Documentary filmmaker Barbara Kopple’s films have tackled subjects ranging from labor strikes in her landmark Oscar-winners Harlan County, USA (1976) and American Dream (1990) to a feminist portrait of the Dixie Chicks in Shut Up and Sing (2006). After a groundbreaking, fifty-plus year career, she’s now made the action/adventure/war documentary Desert One, about the top-secret, dangerous mission by US special forces in 1980 to rescue 52 American hostages held in Iran.

“I wanted to get to know the men—I call them heroes—those willing to give up their lives to free the hostages. I also wanted to get inside the presidential White House group. There was no way I wasnt going to do [the film],” says Kopple about why she was drawn to the project which was produced by the History Channel. (Click here to find out how to watch it.)

“The mission was classified so there was no photography whatsoever; there was radio silence. So we had to be creative and figure out how to tell the story,” she says. “We pieced it together through archival footage and animation. We did everything we could to make it authentic and make it into a thriller and allow you to get to know the men and what they care about and how they have each other’s backs. It was so rich for me; I was happy and honored to do it.”

 

Desert One, which started streaming August 21, uses fascinating archival footage to trace the events that led to the crisis. In 1953, the United States orchestrated a coup to replace the democratically elected Iranian Prime Minister Mohammad Mosaddegh with Mohammad Reza Pahlavi, the shah, who proved to be a brutal dictator. An uprising forced the shah to flee Iran in 1979 and take refuge in the US, making way for the return of exiled cleric Ayatollah Khomeini. On November 4, 1979, student demonstrators seized the US embassy in Tehran and took 52 diplomats and citizens hostage. They wound up being held captive for 444 days. President Jimmy Carter for months attempted to use diplomacy to negotiate their release; when this failed, he secretly green-lighted a risky rescue mission by Americas Special Forces. But several unexpected factors turned the covert mission into a disaster that cost the lives of eight servicemen and contributed to Carter losing the 1980 presidential election to Ronald Reagan.
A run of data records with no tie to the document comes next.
MnFe2Ni3 (space group C2/m), -1% uniaxial strain along [100] / PBEsol / lattice parameter a: 12.67 Å / b lattice parameter: 2.461 Å / unit-cell parameter c: 4.301 Å / calculated density: 8.958 g/cc / mean nearest-neighbour distance: 2.442 Å / shortest bond length from Ni to its first coordination sphere: 2.441 Å
K2Zn6O7 (space group P4_2/mnm) / r2SCAN / lattice parameter a: 10.85 Å / unit-cell parameter c: 3.326 Å / calculated density: 4.944 g/cc / mean nearest-neighbour distance: 2.039 Å
Sc2V3Si3 (space group Amm2) / PBE / lattice parameter a: 5.045 Å / b lattice parameter: 13.15 Å / unit-cell parameter c: 7.379 Å
BaTeSe (space group Fmmm), +1% isotropic strain within the (010) plane / PBEsol / lattice parameter a: 8.874 Å / b lattice parameter: 9.539 Å / unit-cell parameter c: 9.839 Å / calculated density: 5.485 g/cc / mean nearest-neighbour distance: 2.892 Å / shortest bond length from Te to its first coordination sphere: 2.766 Å
RbNaH2O2 (space group Pm), -2% uniaxial strain along [001] / PBEsol / lattice parameter a: 4.225 Å / b lattice parameter: 4.010 Å / unit-cell parameter c: 5.795 Å / calculated density: 2.555 g/cc / mean nearest-neighbour distance: 1.475 Å / shortest bond length from Rb to its first coordination sphere: 2.759 Å
PbZnSSe (space group P-6m2) / rev-vdW-DF2 / lattice parameter a: 4.033 Å / unit-cell parameter c: 16.69 Å / calculated density: 5.422 g/cc / mean nearest-neighbour distance: 2.528 Å
RuCuAl (space group F-43m), -3% isotropic strain within the (111) plane / PBE / lattice parameter a: 5.660 Å / calculated density: 7.048 g/cc / mean nearest-neighbour distance: 2.440 Å / shortest bond length from Ru to its first coordination sphere: 2.443 Å / distance from Ru to its farthest first-shell neighbor: 2.482 Å / perpendicular strain ε_⊥ along the (111) normal: 4.894 %
SrZrPd4Si4 (space group P4mm) / PBE / lattice parameter a: 4.196 Å / unit-cell parameter c: 9.951 Å / calculated density: 6.794 g/cc / mean nearest-neighbour distance: 2.557 Å
cadmium iodide (space group R-3m) / rVV10 / lattice parameter a: 4.311 Å / unit-cell parameter c: 40.88 Å / calculated density: 5.547 g/cc / mean nearest-neighbour distance: 3.043 Å / shortest interatomic distance involving Cd: 3.043 Å; vs expt.: CdI2 (α, hexagonal): density 5.67 g/cm³ (303 K)
Sn2Si3C4Ge (space group P3m1) / rev-vdW-DF2 / lattice parameter a: 3.168 Å / unit-cell parameter c: 16.80 Å / calculated density: 5.029 g/cc / mean nearest-neighbour distance: 2.042 Å
Mn2NiAuSb2 (space group R3m), +0.5% isotropic strain within the (0001) plane / PBE / lattice parameter a: 4.375 Å / unit-cell parameter c: 21.55 Å / calculated density: 8.491 g/cc / mean nearest-neighbour distance: 2.596 Å / shortest bond length from Au to its first coordination sphere: 2.724 Å / distance from Au to its farthest first-shell neighbor: 2.838 Å
Sn2SSe3 (space group P-3m1), -3% biaxial strain in the (0001) plane / PBE+D3(BJ) / lattice parameter a: 3.684 Å / unit-cell parameter c: 24.49 Å / calculated density: 5.841 g/cc / mean nearest-neighbour distance: 2.656 Å / shortest bond length from S to its first coordination sphere: 2.592 Å / distance from S to its farthest first-shell neighbor: 2.592 Å
Fe2GaO4 (space group Imma) / PBE+U / lattice parameter a: 5.951 Å / b lattice parameter: 6.037 Å / unit-cell parameter c: 8.593 Å
CoNiGeSi (space group Pmn2_1), +1.2% uniaxial strain parallel to [010] / LDA / lattice parameter a: 3.160 Å / b lattice parameter: 5.272 Å / unit-cell parameter c: 5.751 Å / calculated density: 7.569 g/cc / mean nearest-neighbour distance: 2.266 Å / shortest bond length from Ge to its first coordination sphere: 2.308 Å
Fe3CoS2Se2 (space group Pm), -2% uniaxial strain along [100] / PBEsol / lattice parameter a: 5.016 Å / b lattice parameter: 3.310 Å / unit-cell parameter c: 6.316 Å / calculated density: 7.199 g/cc / mean nearest-neighbour distance: 2.195 Å / shortest bond length from Co to its first coordination sphere: 2.194 Å
Ta7Fe6B2C6 (space group P6/m) / PBE / lattice parameter a: 9.465 Å / unit-cell parameter c: 3.024 Å
CdZnS2 (space group P3m1) / PBEsol / lattice parameter a: 3.937 Å / unit-cell parameter c: 19.59 Å / calculated density: 4.581 g/cc / mean nearest-neighbour distance: 2.383 Å / shortest bond length from Cd to its first coordination sphere: 2.484 Å / distance from Cd to its farthest first-shell neighbor: 2.513 Å
Pb2SeTe (space group C2/m) / rev-vdW-DF2 / lattice parameter a: 12.38 Å / b lattice parameter: 4.400 Å / unit-cell parameter c: 9.214 Å / calculated density: 8.221 g/cc / mean nearest-neighbour distance: 2.949 Å / lattice parameter β (conventional cell): 90.71 °
Cr3Mn3O8 (space group P-1) / PBE+U / lattice parameter a: 6.015 Å / b lattice parameter: 6.050 Å / unit-cell parameter c: 6.076 Å
In3GaAl2P6 (space group P3m1) / PBEsol / lattice parameter a: 4.005 Å / unit-cell parameter c: 19.70 Å / calculated density: 3.968 g/cc / mean nearest-neighbour distance: 2.425 Å
ditungsten carbide (space group Pbcn) / r2SCAN / lattice parameter a: 4.718 Å / b lattice parameter: 6.092 Å / unit-cell parameter c: 5.216 Å / calculated density: 16.82 g/cc / mean nearest-neighbour distance: 2.108 Å; vs expt.: a = 4.719, b = 6.017, c = 5.181 Å (single crystal, single-crystal X-ray diffraction, on the paper's own axes); W2C (hexagonal close-packed, P63/mmc): density 17.2 g/cm³ (directly measured density)
Ho8Nd4Co5Bi (space group Immm) / PBE / lattice parameter a: 9.525 Å / b lattice parameter: 9.526 Å / unit-cell parameter c: 10.02 Å
2H-AuAlO2, +0.5% isotropic strain within the (0001) plane / PBEsol / lattice parameter a: 2.921 Å / calculated density: 9.390 g/cc / mean nearest-neighbour distance: 1.979 Å / shortest bond length from Al to its first coordination sphere: 1.933 Å / distance from Al to its farthest first-shell neighbor: 1.933 Å / perpendicular strain ε_⊥ along the (0001) normal: -0.210 %
Al2PAs (space group R3m), +0.5% isotropic strain within the (0001) plane / PBEsol / lattice parameter a: 3.961 Å / unit-cell parameter c: 19.26 Å / calculated density: 3.042 g/cc / mean nearest-neighbour distance: 2.397 Å / shortest bond length from Al to its first coordination sphere: 2.372 Å / distance from Al to its farthest first-shell neighbor: 2.457 Å
SnSi4C2Ge3 (space group Cm), +2% uniaxial strain parallel to [001] / PBEsol / lattice parameter a: 12.14 Å / b lattice parameter: 3.642 Å / unit-cell parameter c: 9.050 Å / calculated density: 4.503 g/cc / mean nearest-neighbour distance: 2.074 Å / shortest bond length from Si to its first coordination sphere: 1.892 Å
t-hafnia / PBEsol / lattice parameter a: 3.552 Å / unit-cell parameter c: 5.131 Å / calculated density: 10.80 g/cc; vs expt.: HfO2 (phase not stated): density 10.1 g/cm³
Sn2Ge2Se3Te (space group Pm), -0.8% uniaxial strain parallel to [010] / rev-vdW-DF2 / lattice parameter a: 4.667 Å / b lattice parameter: 4.054 Å / unit-cell parameter c: 11.34 Å / calculated density: 5.785 g/cc / mean nearest-neighbour distance: 2.712 Å / shortest bond length from Sn to its first coordination sphere: 2.790 Å
TaNb3N4 (space group P-6m2) / PBEsol / lattice parameter a: 5.864 Å / unit-cell parameter c: 2.860 Å / calculated density: 10.05 g/cc / mean nearest-neighbour distance: 2.208 Å / shortest bond length from Nb to its first coordination sphere: 2.213 Å / distance from Nb to its farthest first-shell neighbor: 2.224 Å
β-gallium(II) sulfide, -1.5% uniaxial strain parallel to [1-100] / PBE+D3(BJ) / lattice parameter a: 3.550 Å / unit-cell parameter c: 15.47 Å / calculated density: 3.967 g/cc / mean nearest-neighbour distance: 2.329 Å / shortest bond length from S to its first coordination sphere: 2.329 Å / distance from S to its farthest first-shell neighbor: 2.338 Å; vs expt.: unstrained GaS (2H hexagonal (beta), P63/mmc): a = 3.587, c = 15.504 Å (X-ray diffraction); unstrained GaS (hexagonal (lamellar), P63/mmc): density 3.86 g/cm³
TiRuAs (space group P-62m), under 2 GPa pressure / PBEsol / lattice parameter a: 6.364 Å / unit-cell parameter c: 3.738 Å / calculated density: 8.508 g/cc / mean nearest-neighbour distance: 2.512 Å / average nearest-neighbor distance at the 9-coordinate As site: 2.569 Å
tungsten mononitride (space group P6_3mc) / PBE / lattice parameter a: 2.918 Å / unit-cell parameter c: 6.457 Å / calculated density: 13.80 g/cc / mean nearest-neighbour distance: 2.005 Å; vs expt.: WN (phase not stated): density 15940 kg/m³
ScCu3Se3 (space group R-3), under 5 GPa pressure / r2SCAN / lattice parameter a: 6.677 Å / unit-cell parameter c: 18.95 Å / calculated density: 6.436 g/cc / mean nearest-neighbour distance: 2.426 Å / shortest bond length from Se to its first coordination sphere: 2.383 Å / distance from Se to its farthest first-shell neighbor: 2.699 Å; vs expt.: ScCu3Se3 (trigonal, P-3) at ambient pressure: density 6.5 g/cm³ (X-ray)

President Carter assumed full responsibility for the catastrophe but has rarely spoken about the failed mission in the 40 years since. Kopple’s on-camera interview is a revelation.

President Jimmy Carter sits down to talk with the 'Desert One' team. Courtesy Greenwich Entertainment
President Jimmy Carter sits down to talk with the ‘Desert One’ team. Courtesy Greenwich Entertainment

“It was not an easy task to get President Carter. It took three months of calling the Carter Center every day,” she says. When she finally got the interview, there were strict parameters. “I had 20 minutes. They gave me the particulars. It was on February 14, Valentine’s Day, so I went and found the best chocolates I could to bring to the president. I had been in South Sudan filming women who’d been freed [from slavery] in the North and a friend of mine, Kate Taylor, taught them how to bead [with] red crystal beads. So I gave the First Lady a red heart made by women of South Sudan for her gift.”

“I had so many questions for President Carter but I knew they’d be strict on time,” she continued. “My most important question to ask was how he felt when he learned people had died in this mission. He said, ‘My Dad died when I was young and it broke my heart and I never thought I’d have those feelings again. When I found out about these men, it was the same feeling again.’ It gave me chills. What an honor to be with him. This is the one thing he hardly talks about at all and what gives him the most pain.”

Kopple insisted her film include what was happening in Iran and how the Iranians perceived the hostage-taking. Besides President Carter, Vice President Walter Mondale, journalist Ted Koppel, former hostages, and many of the surviving military men who participated in the mission, Kopple’s team interviewed Iranian student revolutionaries who orchestrated the take-over of the American Embassy in Tehran.

Iranian youth in 'Desert One.' Courtesy Greenwich Entertainment.
Iranian youth in ‘Desert One.’ Courtesy Greenwich Entertainment.

“I didn’t want to get [only] one point of view. You always learn so much more, and it’s richer and more complex, to have an understanding of everyone, a full picture,” says Kopple. “I did not film in Iran. We had an Iranian crew, all women, and they were sensational, smart. We talked on the phone every couple of weeks and they told me who they were getting and what was happening.” The government of Iran, she says, “did their vetting and somehow we got through. A lot of the people we interviewed were selected for us; we were not free to do whatever we wanted to do.”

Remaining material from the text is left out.